By standing with Myanmar, China has successfully proved once again that “a friend in need is a friend indeed” during times of crisis. China’s popularity in Myanmar, which had dimmed by the negativity associated with China’s perceived exploitative investments and its support of ethnic armed groups in northern Myanmar’s civil wars, has as a result soared.
To Beijing’s satisfaction, both the civilian government and military have bowed in respect. Faced with mounting international condemnation, Suu Kyi and military commander Senior General Min Aung Hlaing, the general chiefly responsible for the alleged rights abuses associated with recent “clearance operations”, both took trips to Beijing last year to express gratitude and seek support.
To be sure, China does have certain concerns associated with instability in Rakhine state. China’s top two investment projects in Myanmar are situated in Rakhine state, namely the Sino-Myanmar oil and gas pipelines and the Kyaukphyu Special Economic Zone (SEZ). Both carry special strategic importance in terms of energy security and access to the Indian Ocean, respectively.

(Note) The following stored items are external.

According to ML-HSE06, Cs6Ag3Ta2SbO12 in Fddd has a predicted band-gap energy of 3.43 eV. According to ML-DD-r²SCANH with spin-orbit coupling, HgYNaO$_{3}$ in Cmcm has a predicted band-gap energy of 4.42 eV. According to ML-HSE06, BaFeTa$_{3}$ in Amm2 has a predicted band-gap energy of 0.00 eV. According to ML-HSE06, Hf$_{8}$C$_{3}$Te$_{4}$ in C2/m has a predicted band-gap energy of 0.00 eV. According to ML-HSE06, Y4Se3Te2 in C2/m has a predicted band-gap energy of 0.00 eV. According to ML-HSE06, ScZrAs in P4/nmm has a predicted band-gap energy of 0.00 eV. According to ML-GW (G₀W₀@r²SCAN), MgBe$_{2}$O$_{3}$ in I4$_{1}$/acd has a predicted band-gap energy of 8.58 eV. According to ML-HSE06, CuHg2Se3 in Imm2 has a predicted band-gap energy of 0.00 eV. According to ML-G0W0 with spin-orbit coupling, ScTi5N6 in P42mc has a predicted band-gap energy of 1.04 eV. At the ML-HSE06 level, MgBeGe$_{2}$As$_{4}$ in I-42m shows a predicted band-gap energy of 0.31 eV. At the ML-HSE06 level, In4Te3SCl4 in P31 shows a predicted band-gap energy of 2.66 eV. According to ML-HSE06, MgPt2WO8 in C2/c has a predicted band-gap energy of 2.33 eV. According to ML-DD-r²SCANH with spin-orbit coupling, LaSc$_{3}$Se$_{8}$ in C2 has a predicted band-gap energy of 1.37 eV. At the ML-HSE06 level, CsRbTl$_{2}$Cl$_{4}$ in P2/m shows a predicted band-gap energy of 4.37 eV. At the ML-HSE06 level, defect chalcopyrite ZnIn$_{2}$Se$_{4}$ shows a predicted band-gap energy of 1.91 eV. At the ML-HSE06 level, MoNOF$_{7}$ in Cm shows a predicted band-gap energy of 4.71 eV.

Estimates, from a fitted model

# ML-estimated hardness [gigapascals]; ML-estimated incompressibility [GPa]; ML-estimated thermal conductivity [W m⁻¹ K⁻¹]; ML-estimated Debye temperature [K]
YNbRu3S3O19: 6.3, 61, 2.6, 386
LaRhGe: 4.24, 96, 4.9, 231
LuMn7CrCoGe7: 7.1, 130, 2.3, 423
Ga3TaO7: 9.9, 169, 3.4, 480
Zr0.5Y0.5O1.926: 12.2, 169, 2.4, 584
BaLuAuS3: 2.36, 57, 1.1, 215
SrNd2O4: 6.0, 108, 1.9, 380
SrSmNaS3: 2.22, 48.1, 2.1, 289
Sb4Te3Pb: 0.64, 40.3, 0.72, 167
Si7P6O5: 9.9, 47.4, 14, 461
HfNbTaTiTmC5: 23.6, 231, 17, 540
cubic FeIrBV (Fm-3m, No. 225): 11.0, 290, 14, 432
SrHoFeS3: 2.85, 60, 1.4, 273
TaIrC2: 14.0, 316, 21, 396
Ti0.2Ta0.8B2: 28.7, 303, 64, 706
Mg2.98Sb2Se0.02: 0.61, 38.9, 1.6, 228
Ti2CrB2: 20.8, 219, 45, 814
Hf2CdS5: 3.21, 75, 2.3, 248
SrCdGe: 2.39, 48.6, 1.7, 246
Na0.3Rb0.7: 0.149, 3.18, 37, 72.6
CoPt5: 1.65, 261, 43, 264
Pr2V14Os: 5.2, 131, 6.9, 320
Co3Ga4P6H12O30: 4.45, 69, 2.2, 486
CaB4: 23.2, 153, 22, 880
TmCd6P5: 2.95, 67, 2.3, 262
Os2Bi0.5As0.5: 7.3, 226, 7.9, 256
Cs0.3Rb0.7: 0.170, 2.30, 27, 49.3
hexagonal Zr0.2Ti0.8B2 (P6/mmm, No. 191): 25.3, 244, 100, 1120
Si6O7F10: 5.2, 20.2, 4.0, 365
orthorhombic AlB (Pnma, No. 62): 9.4, 140, 150, 757
ZrMnTiAsRh: 7.6, 143, 6.2, 322
SbSe: 1.07, 39.8, 1.0, 191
{"compound": "Tl3Sc3PaS8", "space_group": "R-3m", "method": "ML-HSE06", "estimated band gap [eV]": 1.39}
{"compound": "RuS2", "space_group": "Cm", "method": "ML-GW (G0W0@r²SCAN)", "estimated band gap [eV]": 1.10}
{"compound": "LiZrTiFeO6", "space_group": "Pbcm", "method": "ML-HSE06", "estimated band gap [eV]": 3.57}
{"compound": "Sr2Rh3PdGa4", "space_group": "P-4m2", "method": "ML-HSE06", "estimated band gap [eV]": 0.00}
{"compound": "NaNpPSb", "space_group": "P4/nmm", "method": "ML-HSE06", "estimated band gap [eV]": 0.00}
{"compound": "Pb15Hf16NbO48", "space_group": "P1", "method": "ML-HSE06", "estimated band gap [eV]": 1.61}
{"compound": "TiC", "space_group": "F-43m", "method": "ML-HSE06", "estimated band gap [eV]": 1.61}
{"compound": "Ca3La2Mn3ZnNi7P9", "space_group": "C2", "method": "ML-HSE06", "estimated band gap [eV]": 0.00}
{"compound": "Sr2CuSe3", "space_group": "P21/c", "method": "ML-HSE06", "estimated band gap [eV]": 0.68}
{"compound": "SrAgCl6", "space_group": "C2/m", "method": "ML-HSE06", "estimated band gap [eV]": 1.01}
{"compound": "RuIn26P27", "space_group": "F-43m", "method": "ML-HSE06", "estimated band gap [eV]": 0.73}
{"compound": "MnFe2Pt3C3", "space_group": "Pbca", "method": "ML-HSE06", "estimated band gap [eV]": 0.00}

Output of a DFT surrogate for known or invented materials:

Crystal, Symmetry, Method, Result
ScTaO4, I41md, ML-DFT (r2SCAN), square of the largest thickness-shear coupling factor k 0 %
Na16Hg7MnSn8Se8S24, Cm, ML-r²SCAN+rVV10, largest atom-resolved magnetic moment 4 μB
{"compound": "triclinic Sm5Fe9H5O24", "space_group": "#1", "method": "ML-r2SCAN+U and HSE06", "high-frequency dielectric constant": 4.7}
{"compound": "Ti5In4Ga", "space_group": "P4/mmm", "system": "(105) surface", "method": "ML-r2SCAN", "electron work function [eV]": 4.3}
According to ML-r²SCAN+rVV10, triclinic BaHfSe$_{3}$ (P$\bar{1}$) has a heat of formation of -1.87 eV per atom. At the ML-PBEsol level, cubic FrPaF$_{6}$ (F$\bar{4}$3m) shows a heat of formation of -3.53 eV per atom.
Task: estimate the ML-DD-RSH-CAM result for an interstitial Cu atom in GeSb3O6 (P2_1) (remark: further charges may be stable).
Answer: (+1/0) thermodynamic transition level above the valence band edge 2.91 eV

# Approximate values from a learned model for materials that may not exist

compound; space group; case; functional; remark; result
GdCuO2 (gadolinium copper oxide); R-3m, rhombohedral; Gd_i, in the growth limit that most favours this defect; ML-r²SCAN with HSE06 band edges; further charges may be stable; ΔHf (EF = E_VBM + Eg/2) 6.11 eV
CdSrP2 (cadmium strontium phosphide); I-42d, tetragonal; Li_Cd; an ML model of the study of a defect (r²SCAN, against HSE06's band edges); further charges may be stable; E_form (mid-gap Fermi level, growth conditions favoring the defect) 0.04 eV
SnSi3O8; P3221, trigonal; O_i, in the growth limit that most favours this defect; ML-r²SCAN with HSE06 band edges; further charges may be stable; ΔHf (EF = E_VBM + Eg/2) 3.03 eV
Sr2NbN3 (strontium niobium nitride); C2/c, monoclinic; Ti_Nb, in the growth limit that most favours this defect; ML-r²SCAN with HSE06 band edges; further charges may be stable; ΔHf (EF = E_VBM + Eg/2) 0.07 eV
NbFeSb; F-43m; C on Sb's site, in the growth that favours it most; ML-r²SCAN with HSE06 band edges; further charges may be stable; ΔHf (EF = E_VBM + Eg/2) 5.78 eV
SrCa2O3; Immm; interstitial H; an ML model of the study of a defect (r²SCAN, against HSE06's band edges); further charges may be stable; E_form (mid-gap Fermi level, growth conditions favoring the defect) 1.28 eV
Y2(CO3)3 (yttrium carbonate); I213, cubic; Pm_Y, in the growth limit that most favours this defect; ML-r²SCAN with HSE06 band edges; further charges may be stable; ΔHf (EF = E_VBM + Eg/2) 0.18 eV
CoGeS3; C2221; Ge vacancy, in the growth that favours it most; ML-r²SCAN+rVV10 with HSE06 band edges; further charges may be stable; ΔHf (EF = E_VBM + Eg/2) 2.18 eV
Ra2In2O5 (radium indium oxide); Ima2, orthorhombic; In_Ra, in the growth limit that most favours this defect; ML-r²SCAN with HSE06 band edges; further charges may be stable; ΔHf (EF = E_VBM + Eg/2) 0.63 eV
In3AsP2; Cc, monoclinic; Si_P, in the growth limit that most favours this defect; ML-r²SCAN+rVV10 with HSE06 band edges; further charges may be stable; ΔHf (EF = E_VBM + Eg/2) 0.92 eV
Sn3GeO8; Immm, orthorhombic; Te_i; an ML model of the study of a defect (r²SCAN, against HSE06's band edges); further charges may be stable; E_form (mid-gap Fermi level, growth conditions favoring the defect) 3.07 eV
Sr4HfZrO8; Cmmm; Sr vacancy, in the growth that favours it most; ML-r²SCAN with HSE06 band edges; further charges may be stable; ΔHf (EF = E_VBM + Eg/2) 0.22 eV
formula & symmetry & method & conduction-band effective mass [m_0] \\
\hline
BeIO2F3 & Pca21 & ML-r2SCAN & 3.0 \\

However, both projects are located further south in Rakhine state, far removed from the northern townships that border Bangladesh where the violence has spiraled. While the crisis no doubt affects the area’s overall investment environment and security situation, the immediate threat of attacks on Chinese projects is extremely low.
The Rohingya issue has also raised China’s anxiety about the spread of radical Islam to China from Myanmar, and its convergence with China’s own radicalized minority Muslims.
It is an area where China and Myanmar’s security forces have recently closely cooperated. While the growing Rohingya population in China’s neighboring Yunnan province raises certain concerns of communal instability, linkages between the Rohingya and Islamic State-linked Uyghur militants remain elusive at this stage.
Although international observers have called for China to up its pressure on Myanmar, Beijing is unlikely to do so. This is not just due to China’s non-interference principle or political expediency, but also to its significantly different understanding of Myanmar’s internal politics and how best to play them to maximize its benefits.
For China, it is unlikely that Suu Kyi and her government will change their position on the Rohingya issue at the cost of domestic popularity. And to impose punitive measures or threats on the military is unlikely to change its behavior, and instead could tip a delicate domestic power balance which is now clearly working in China’s favor.
While China’s frustration with the Myanmar military has grown significantly in recent years, it is more likely to resort to indirect pressure than coercion to make political points. This is particularly true when attacks by the Myanmar military pose a direct threat to China’s interests, including in border areas where refugees could flow across the Chinese border and cause instability in its hinterlands.
China flexed its muscles when it proposed to help mediate a ceasefire to the ethnic conflicts in Shan and Kachin states. Significantly, that offer was conveyed last year during Min Aung Hlaing’s visit to China. The Rohingya crisis has also given China a testing ground for its international mediation through communications, persuasion and coordination between Myanmar and Bangladesh.
China claims to have been instrumental in forging the agreement between the two sides on repatriating the Rohingya, though many observers are skeptical Beijing played a decisive role. The Rohingya crisis has shown, however, that China is making different calculations and applying different philosophies to the crisis than its more critical Western counterparts.
China offers an alternative to Myanmar which could have a major impact on how the Rohingya issue is ultimately handled and resolved. The expansion of Chinese influence in Myanmar through the Rohingya crisis has subtly changed the landscape of foreign competition in the country, reversing some of the recent trends where the West had stolen a march.
The sustainability of that reversal remains to be seen, but so far China has astutely leveraged the humanitarian crisis into a diplomatic opportunity.